As a variation of the red plaid model seen above, Nesco began using the marketing term "ryte", as in doing it "right" on their products.  Because they appealed to a broader picnic market (don't forget the motorcycle/scooter crowd), they had some interesting variations for plaid.  Below is their bright yellow/black version that came in threee sizes.


The two preceeding pictures are a little misleading for proportion.  The cans are about 13" long but the container is only 6" or so high.  They are flatter and longer than a regular tin lunch box.  While not especially unique among tin picnicware so far, Nesco did do something special as seen in the next picture... they made a tin cooler (see below)!

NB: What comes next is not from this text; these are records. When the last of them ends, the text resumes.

{"formula": "orthorhombic Au2Rh", "sg": "Cmcm", "xc": "ML-r2SCAN", "interband ε2 (1 eV)": 51.2}
{"formula": "tetragonal RhSiW", "sg": "P4/nmm", "xc": "ML-r2SCAN", "interband ε2 (1 eV)": 26.3}
{"formula": "monoclinic Pd3Sb4", "sg": "C2/m", "xc": "ML-r2SCAN", "interband ε2 (1 eV)": 45.2}
{"formula": "CaY2Ni4Ga2", "sg": "C2/m", "xc": "ML-r2SCAN", "interband ε2 (1 eV)": 30.1}
{"formula": "hexagonal AlZn", "sg": "P-6m2", "xc": "ML-r2SCAN", "interband ε2 (1 eV)": 61}
{"formula": "monoclinic Ga10Pd5Pt2Rh21Zn", "sg": "Pm", "xc": "ML-r2SCAN", "interband ε2 (1 eV)": 51.9}
{"formula": "BaSc2Pd4Al", "sg": "R-3m", "xc": "ML-r2SCAN", "interband ε2 (1 eV)": 36.6}
{"formula": "Ba2Pd17", "sg": "I4/m", "xc": "ML-r2SCAN", "interband ε2 (1 eV)": 40.6}
{"formula": "tetragonal Hf6Ir16Si7", "sg": "I4/m", "xc": "ML-r2SCAN", "interband ε2 (1 eV)": 28.1}
{"formula": "Y4MgAu3", "sg": "Pmm2", "xc": "ML-r2SCAN", "interband ε2 (1 eV)": 37.4}
{"formula": "orthorhombic LaNb2P3", "sg": "Immm", "xc": "ML-r2SCAN", "interband ε2 (1 eV)": 24.0}
{"formula": "TbIrP", "sg": "Pnma", "xc": "ML-r2SCAN", "interband ε2 (1 eV)": 14.2}
{"formula": "tetragonal Au4Ca2CrRh3", "sg": "P-4m2", "xc": "ML-r2SCAN+rVV10", "interband ε2 (1 eV)": 38.9}
{"formula": "MgNiHg4", "sg": "Cmmm", "xc": "ML-r2SCAN", "interband ε2 (1 eV)": 33.3}
{"formula": "orthorhombic C2NiSc4", "sg": "Cmcm", "xc": "ML-r2SCAN", "interband ε2 (1 eV)": 18.2}
{"formula": "Sb4PPoSe2", "sg": "P2/m", "xc": "ML-r2SCAN", "interband ε2 (1 eV)": 41.1}
{"formula": "Cu6SSn", "sg": "P4/mmm", "xc": "ML-r2SCAN", "interband ε2 (1 eV)": 27.8}
{"formula": "tetragonal Al9Au2Te", "sg": "P4/mmm", "xc": "ML-r2SCAN", "interband ε2 (1 eV)": 53.2}
{"formula": "hexagonal Bi2WYb6", "sg": "P-62m", "xc": "ML-r2SCAN", "interband ε2 (1 eV)": 23.3}
{"formula": "La2Mn3Be9P7", "sg": "Pm", "xc": "ML-r2SCAN", "interband ε2 (1 eV)": 12.6}
{"formula": "tetragonal Al31Ga6Mg32Zr2", "sg": "P4/mmm", "xc": "ML-r2SCAN", "interband ε2 (1 eV)": 76}
{"formula": "tetragonal In3RhSi4Y2", "sg": "P-4m2", "xc": "ML-r2SCAN", "interband ε2 (1 eV)": 39.3}
{"formula": "orthorhombic Al14NbZr", "sg": "Cmmm", "xc": "ML-r2SCAN", "interband ε2 (1 eV)": 67}
{"formula": "rhombohedral Co4Sc3Zn", "sg": "R-3m", "xc": "ML-r2SCAN", "interband ε2 (1 eV)": 29.4}
{"formula": "orthorhombic BaIn4Sr3Y7", "sg": "Pmmm", "xc": "ML-r2SCAN", "interband ε2 (1 eV)": 29.7}
{"formula": "orthorhombic CuInSe2TeZr", "sg": "Cmcm", "xc": "ML-r2SCAN+rVV10", "interband ε2 (1 eV)": 4.35}
{"formula": "Ti3Al3VPd", "sg": "P3m1", "xc": "ML-r2SCAN", "interband ε2 (1 eV)": 39.1}
{"formula": "orthorhombic AlInY14", "sg": "Amm2", "xc": "ML-r2SCAN", "interband ε2 (1 eV)": 37.6}
{"formula": "hexagonal MnSnZr", "sg": "P-62m", "xc": "ML-r2SCAN", "interband ε2 (1 eV)": 30.0}
{"formula": "cubic IrMnNbZn", "sg": "F-43m", "xc": "ML-r2SCAN", "interband ε2 (1 eV)": 33.3}
{"formula": "rhombohedral Al3Cu4Ga", "sg": "R-3m", "xc": "ML-r2SCAN", "interband ε2 (1 eV)": 31.0}
{"formula": "rhombohedral Ti3C2H3", "sg": "R-3m", "xc": "ML-r2SCAN", "interband ε2 (1 eV)": 15.2}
Task: estimate the ML model of the study of adsorption in HSE06 (starting from r2SCAN's structures) result for a (103) slab of NbPd9Sn2 (P4/mmm).
Answer: HSE06 adsorption energy of S -2.04 eV

Task: estimate the ML-DFT-r2SCAN result for SiO2/HfO2 (amorphous, oxide dipole layer with Ca/Ge = 75/25) (remark: a learned potential made the glass; this method failed a lab check; the HfO2 is largely crystalline).
Answer: V_t shift -0.689 V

| Compound | Functional | Remark | W_sep [J m⁻²] |
|---|---|---|---|
| cubic Ag(100)/cubic Y2C3(110) junction, coincidence cell 2 | ML-r2SCAN+rVV10 | this method failed a lab check | 1.8 |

# Surrogate-model predictions for known or invented materials (not calculations)

- BL CrTe<sub>3</sub>: ML-r²SCAN+rVV10 (remark: this method failed a lab check) work of separation W<sub>sep</sub> 0.42 J/m2
- BL TaCoTe<sub>3</sub>: ML-r²SCAN+rVV10 (remark: this method failed a lab check) work of separation W<sub>sep</sub> 0.34 J/m2
- BL TaOsTe<sub>4</sub>: ML-r²SCAN+rVV10 (remark: this method failed a lab check) work of separation W<sub>sep</sub> 0.36 J/m2
- bilayer CrAg2Te4: ML-r²SCAN+rVV10 (remark: this method failed a lab check) work of separation W<sub>sep</sub> 0.39 J/m2
- BL CuBr(OH): ML-r²SCAN+rVV10 (remark: this method failed a lab check) work of separation W<sub>sep</sub> 0.39 J/m2
- BL BaSb<sub>2</sub>F<sub>12</sub>: ML-r²SCAN+rVV10 (remark: this method failed a lab check) work of separation W<sub>sep</sub> 0.28 J/m2
- BL NbTe<sub>2</sub>Br<sub>2</sub>: ML-r²SCAN+rVV10 (remark: this method failed a lab check) work of separation W<sub>sep</sub> 0.24 J/m2
- BL MgBr<sub>2</sub>: ML-r²SCAN+rVV10 (remark: this method failed a lab check) work of separation W<sub>sep</sub> 0.17 J/m2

monoclinic Sr2MgGe2O7 (space group P2_1/c, no. 14) by ML-DFT (r2SCAN) => ε0 − ε∞ 6.3
tetragonal BaSr3Sb2S (space group I4mm, no. 107) by ML-r²SCAN and r²SCAN+rVV10 => ε0 − ε∞ 13.8
trigonal Cd4Tm2S6O25 (space group P-3, no. 147) by ML-r²SCAN+U and HSE06 => ε0 − ε∞ 5.6
cubic Rh2MgS4 (space group Fd-3m, no. 227) by ML-r²SCAN and r²SCAN+rVV10 => ε0 − ε∞ 1.22
cubic Sc7Nb9O24 (space group P-43m, no. 215) by ML-r²SCAN+U and HSE06 => ε0 − ε∞ 10.6
MgCd7In16Se32 (space group Cmcm) by ML-r²SCAN and HSE06 => ε0 − ε∞ 5.5
trigonal YScCCl2 (space group P3m1, no. 156) by ML-DFT (r2SCAN) => ε0 − ε∞ 17.8
KLi2BO3 (space group Pmmn) by ML-DFT (r2SCAN) => ε0 − ε∞ 5.1
triclinic CaNi2(PO4)2 (space group P-1, no. 2) by ML-DFT (r2SCAN) => ε0 − ε∞ 6.2
trigonal LaFeIrO6 (space group P3, no. 143) by ML-r²SCAN+U and HSE06 => ε0 − ε∞ 20.3
monoclinic MnCrO4 (space group C2/m, no. 12) by ML-DFT (r2SCAN) => ε0 − ε∞ 4.7
Ba2Cu2O3 (space group C2/m) by ML-DFT (r2SCAN) => ε0 − ε∞ 6.5
rhombohedral Ba2Al2O5 (space group R-3, no. 148) by ML-DFT (r2SCAN) => ε0 − ε∞ 9.4
orthorhombic Ba4Ti3O10 (space group Cmce, no. 64) by ML-r²SCAN+U and HSE06 => ε0 − ε∞ 37.2
orthorhombic Nb2O5 (space group Pmmn, no. 59) by ML-DFT (r2SCAN) => ε0 − ε∞ 20.6
tetragonal Cs3PdF7 (space group P4/mbm, no. 127) by ML-r²SCAN+U and HSE06 => ε0 − ε∞ 4.10
monoclinic La10Tl2Cu2P2Se25 (space group P2_1/c, no. 14) by ML-r²SCAN and r²SCAN+rVV10 => ε0 − ε∞ 10.0
Zn2FeCoO4 (space group P21) by ML-r²SCAN+U and HSE06 => ε0 − ε∞ 5.2
Mg2Zn3TeS4 (space group I-4m2) by ML-DFT (r2SCAN) => ε0 − ε∞ 3.11
trigonal BaSrAg2P2 (space group P-3m1, no. 164) by ML-DFT (r2SCAN) => ε0 − ε∞ 11.5
tetragonal Na3MnF7 (space group P4/mbm, no. 127) by ML-r²SCAN+U and HSE06 => ε0 − ε∞ 4.14
monoclinic Mg2SiTe2S2 (space group P2_1/m, no. 11) by ML-r²SCAN and r²SCAN+rVV10 => ε0 − ε∞ 5.3
orthorhombic Nd(OH)2Cl (space group Pnma, no. 62) by ML-DFT (r2SCAN) => ε0 − ε∞ 6.8
Ca9Si9Ru2Rh4O36 (space group Cmcm) by ML-r²SCAN+U and HSE06 => ε0 − ε∞ 6.0
monoclinic AgNbP2Se6 (space group P2/c, no. 13) by ML-r²SCAN+rVV10 and PBEsol+U => ε0 − ε∞ 3.96
tetragonal SrBaF4 (space group I4/mcm, no. 140) by ML-PBEsol+U => ε0 − ε∞ 5.3
GaSb3(AsO4)6 (space group R3) by ML-r²SCAN+U and HSE06 => ε0 − ε∞ 3.98
V2Sb24O41 (space group P222) by ML-DFT (r2SCAN) => ε0 − ε∞ 38.9
CaZnF4 (space group I41/a) by ML-DFT (r2SCAN) => ε0 − ε∞ 10.3
FeGa2N3 (space group Cmc21) by ML-DFT (r2SCAN) => ε0 − ε∞ 5.9
Ca2SnO4 (space group Pbam) by ML-DFT (r2SCAN) => ε0 − ε∞ 8.1
rhombohedral AlGePo (space group R-3m, no. 166) by ML-DFT (r2SCAN) => ε0 − ε∞ 1.22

- AsBrHg₃Se₄ (#186): ML-r2SCAN+rVV10 hole mass 1.45 m_e
- BaHgS₂ (#33): ML-B3LYP (remark: without LO-TO splitting) top optical phonon 330 cm-1
- elemental bismuth-II, dilute Pt solute: ML-r2SCAN+rVV10 heat of solution from its element 0.30 eV
- Sr3Al4PtO11 (Pc): ML-r2SCAN meta-GGA energy of formation -2.90 eV/atom
- BaSi6 on 4H-SiC(000-1): ML-r2SCAN with HSE06 band edges (remark: this method failed a lab check) electron barrier 1.56 eV
- Hf₄SbSr₅Te₁₃ (#148): ML-r2SCAN+rVV10 plasma frequency 1.39 eV
- silicon(IV) sulfide (#14), iodine dopant on a sulfur site (I_S): ML-HSE06 hybrid DFT (remark: further charges may be stable) transition level above valence band (+1/0) 2.59 eV
- ZnTe₀.₅S₀.₅/Al₀.₅₆₂₅In₀.₄₃₇₅As, strained to InP (001): ML-HSE06 with spin–orbit coupling (remark: this method failed a lab check) hole barrier from the first layer into the second -0.13 eV
- AlInO3 (R-3), In vacancy, in the growth that favours it most: ML-r2SCAN with HSE06 band edges (remark: further charges may be stable) formation energy with Fermi level in mid gap 4.02 eV
- PbS₇Zn₄ (#164): ML-r2SCAN+rVV10 bulk modulus 50.3 GPa
- monolayer PtSe2 on Os(10-10): ML-r2SCAN+rVV10 unrelaxed work of separation 2.44 J/m²
- Au(111) bonded to delafossite-type PdCoO₂(011̄2): ML-r2SCAN+rVV10 (remark: this method failed a lab check) work of separation 1.44 J/m²
- RhPb₂ in contact with AlGaAs₂(001): ML-r2SCAN meta-GGA interface energy 0.67 J/m²
- olivine-type LiO₄ScSi: ML-r2SCAN meta-GGA bulk modulus 116 GPa
- dithulium trisulfide (#71): ML-DD-RSH-CAM with spin-orbit coupling (remark: 4f levels left out) predicted band gap 3.12 eV
- CsGeSbTe₃ (#11): ML-r2SCAN+rVV10 mean electron mass 0.28 m_e
- rock-salt NdTe(100) on tetragonal Nb₃Si(100), lattice match 4: ML-r2SCAN+rVV10 (remark: this method failed a lab check) work of separation 1.91 J/m²
- a-FeSiB (atomic ratio Fe:Si:B = 55:11:34): ML-r2SCAN meta-GGA (remark: a learned potential made the glass) formation energy -0.04 eV/atom
- B₆CaK₅O₁₂ (#1): ML-r2SCAN+U shear modulus 16.5 GPa
- Co₃Cs₂Cu₃S₈Tl₂ (#72), at T = 300 K: ML-r2SCAN meta-GGA isotopically pure lattice thermal conductivity 0.62 W/(m K)
- AsBaLi (#62): ML-DD-RSH-CAM with spin-orbit coupling predicted band gap 1.40 eV
- ErF₆Rh (#2): ML-r2SCAN meta-GGA bulk modulus 30.5 GPa
- Ga₃Pt₇ (#12): ML-r2SCAN meta-GGA phonon-limited resistivity at 300 K 45.6 μΩ cm
- Al₀.₈₇₅Ga₀.₁₂₅As₀.₆₈₇₅P₀.₃₁₂₅/AlAs, strained to GaAs (001): ML-HSE06 with spin–orbit coupling (remark: this method failed a lab check) hole barrier from the first layer into the second -0.03 eV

The Coolryte is the same 13" width but is about 3" taller than the Picnicryte.  The sides and top are insulated and there is a metal inside shelf.  Gotham didn't provide cooling to their sets although Hamilton Skotch had large, plaid buckets seperate.


Further research shows that the "ryte" products were companion pieces although sold seperately.  Here's a vintge ad for these products.



I only recently discovered that there was a Grillryte product added to the product line.  They seem to be quite rare.  Here's one below:

As for vintage car applications, Nescos haven't made the connection yet based on my experience but are fine examples of 50's - 70's (maybe) picnicware.  As we find out more, we'll add information.